Show that it doesn't exist any homomorphism $\phi: \mathbb{C} \to \mathbb{R}^{\mathbb{R}}$

Question

1. Considering the ring of all of the real functions $ \mathbb{R}^{\mathbb{R}}$. Show that it doesn't exist any homomorphism $\phi: \mathbb{C} \to \mathbb{R}^{\mathbb{R}}$
2. Let $R$ be an integral domain and consider $f:R\to R\,\,\,\,$ s.t. $\,\,\,\, f(a)=a^2,\,\,\,\,\forall a \in R$. Show that $f$ is injective $\iff$ $f$ is a homomorphism.

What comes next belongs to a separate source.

["O", 0.7974, 0.5165, 0.4989], ["O", 0.0566, 0.9462, 0.5919], ["Zn", 0.4247, 0.3608, 0.9315], ["O", 0.3703, 0.3135, 0.7822], ["O", 0.3748, 0.9343, 0.6981], ["Y", 0.7513, 0.0719, 0.4906], ["O", 0.915, 0.6296, 0.5501], ["N", 0.9924, 0.9885, 0.7492], ["N", 0.6466, 0.7461, 0.6476], ["O", 0.103, 0.4954, 0.7449], ["Zn", 0.5418, 0.0249, 0.5243], ["Y", 0.4693, 0.4365, 0.5112], ["Zn", 0.3213, 0.8209, 0.8564], ["N", 0.5626, 0.6054, 0.7194], ["Y", 0.0611, 0.4229, 0.9273], ["N", 0.9862, 0.0524, 0.8996], ["O", 0.2864, 0.4079, 0.8507], ["Zn", 0.0352, 0.8551, 0.7747], ["O", 0.6399, 0.4017, 0.5432], ["Zn", 0.968, 0.994, 0.8515], ["Y", 0.7912, 0.339, 0.7552], ["Y", 0.7839, 0.5112, 0.5567], ["N", 0.8209, 0.0075, 0.8305], ["O", 0.7292, 0.2846, 0.6215], ["O", 0.4273, 0.0166, 0.5631], ["Zn", 0.6809, 0.0676, 0.7341], ["O", 0.9127, 0.4422, 0.893], ["O", 0.9425, 0.6912, 0.6269], ["O", 0.6531, 0.1016, 0.4419], ["O", 0.9847, 0.808, 0.5155], ["N", 0.6422, 0.1507, 0.5355], ["Zn", 0.8967, 0.921, 0.7139], ["N", 0.5297, 0.0848, 0.7464], ["O", 0.1834, 0.553, 0.6047], ["O", 0.764, 0.1018, 0.93], ["Zn", 0.5019, 0.0275, 0.6939], ["O", 0.4692, 0.1933, 0.607], ["N", 0.1019, 0.5829, 0.8936], ["Y", 0.4132, 0.2975, 0.6548], ["Zn", 0.395, 0.6337, 0.4757], ["N", 0.5077, 0.4848, 0.9211], ["Y", 0.2523, 0.9652, 0.5822], ["Zn", 0.7335, 0.7486, 0.9506], ["O", 0.0461, 0.4552, 0.8146], ["Y", 0.5441, 0.6011, 0.6615], ["Zn", 0.0707, 0.9462, 0.9233], ["O", 0.1458, 0.2513, 0.8117], ["Zn", 0.8191, 0.5379, 0.9191], ["O", 0.1409, 0.5934, 0.4265], ["O", 0.6371, 0.4159, 0.7607], ["O", 0.3295, 0.4979, 0.4846], ["N", 0.783, 0.5317, 0.6425], ["Zn", 0.5403, 0.5977, 0.949], ["O", 0.8626, 0.1392, 0.587], ["N", 0.4218, 0.5749, 0.557], ["N", 0.9303, 0.4209, 0.5865], ["O", 0.7674, 0.9319, 0.751], ["O", 0.9099, 0.0521, 0.5144], ["Zn", 0.5028, 0.9572, 0.86], ["Zn", 0.2471, 0.1465, 0.7981], ["Y", 0.2146, 0.2715, 0.5203], ["Zn", 0.6477, 0.4162, 0.9302], ["Zn", 0.3833, 0.1682, 0.5643], ["Zn", 0.1849, 0.6255, 0.9496], ["N", 0.3416, 0.7657, 0.7603], ["O", 0.0907, 0.8613, 0.6729], ["O", 0.307, 0.6771, 0.928], ["Y", 0.076, 0.5604, 0.5606], ["N", 0.2354, 0.3275, 0.6476], ["O", 0.647, 0.9829, 0.6887], ["Y", 0.2102, 0.5117, 0.6566], ["O", 0.0459, 0.812, 0.9026], ["O", 0.8562, 0.785, 0.6959], ["Zn", 0.4278, 0.2102, 0.4845], ["Zn", 0.2655, 0.2158, 0.9589], ["O", 0.9701, 0.4932, 0.4567], ["O", 0.7171, 0.3065, 0.9051], ["N", 0.7075, 0.6688, 0.7952], ["Y", 0.265, 0.8401, 0.6662], ["Zn", 0.8788, 0.0003, 0.7847], ["N", 0.3183, 0.5386, 0.7712], ["O", 0.5274, 0.9522, 0.8101], ["O", 0.2449, 0.1681, 0.9112], ["O", 0.8373, 0.6889, 0.916], ["Zn", 0.7499, 0.0329, 0.6528], ["Zn", 0.4713, 0.7068, 0.7419], ["Y", 0.0044, 0.0899, 0.5631], ["O", 0.9816, 0.2905, 0.9568], ["Zn", 0.7882, 0.3834, 0.864], ["N", 0.6283, 0.6732, 0.979], ["Zn", 0.9664, 0.1779, 0.4828], ["O", 0.0505, 0.175, 0.6174], ["O", 0.8055, 0.8345, 0.581], ["O", 0.1445, 0.1556, 0.9839], ["Zn", 0.9952, 0.6846, 0.9254], ["O", 0.5805, 0.1513, 0.9698], ["Zn", 0.5498, 0.635, 0.5554], ["O", 0.1178, 0.1192, 0.695], ["O", 0.7585, 0.4703, 0.9588], ["O", 0.2952, 0.1469, 0.4823], ["N", 0.3007, 0.7534, 0.4713], ["O", 0.5358, 0.3047, 0.4779], ["N", 0.5372, 0.568, 0.4692], ["Zn", 0.6433, 0.3586, 0.8113], ["Y", 0.6049, 0.1743, 0.9104], ["O",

About 1. any hint on how to show that?

About the point 2.: I have been thinking about that $\forall a \in R, \,\,\, f(a) = a^2 = (-a)^2 = f(-a)$ and, assuming $f$ injective, it means $a=-a \Rightarrow a + a = 2a =0_R\,\,\,\,$ Then: $\,\,\,\,\,a^2+b^2 = a^2+ (2a)b +b^2=(a+b)^2=f((a+b))=f(a)+f(b)=a^2+b^2\,\,\,\,\,$

The fact that $R$ is an I.D. gives the product because we can say that $(ab)^2=a^2b^2$, so $f$ is homomorphism. To show that homomorphism implies injectivity do I need only to retrace this demonstration?

Answer 1

1. You must have $\phi(i)^2=-1$ and it is impossible.

Answer 2

For your other question: if $-1 \neq 1$, then $f $ can't be injective since $f(-1) = f(1) = 1$. And if $-1 = 1$, then $2=0$ and so $f$ respects addition as per your calculation.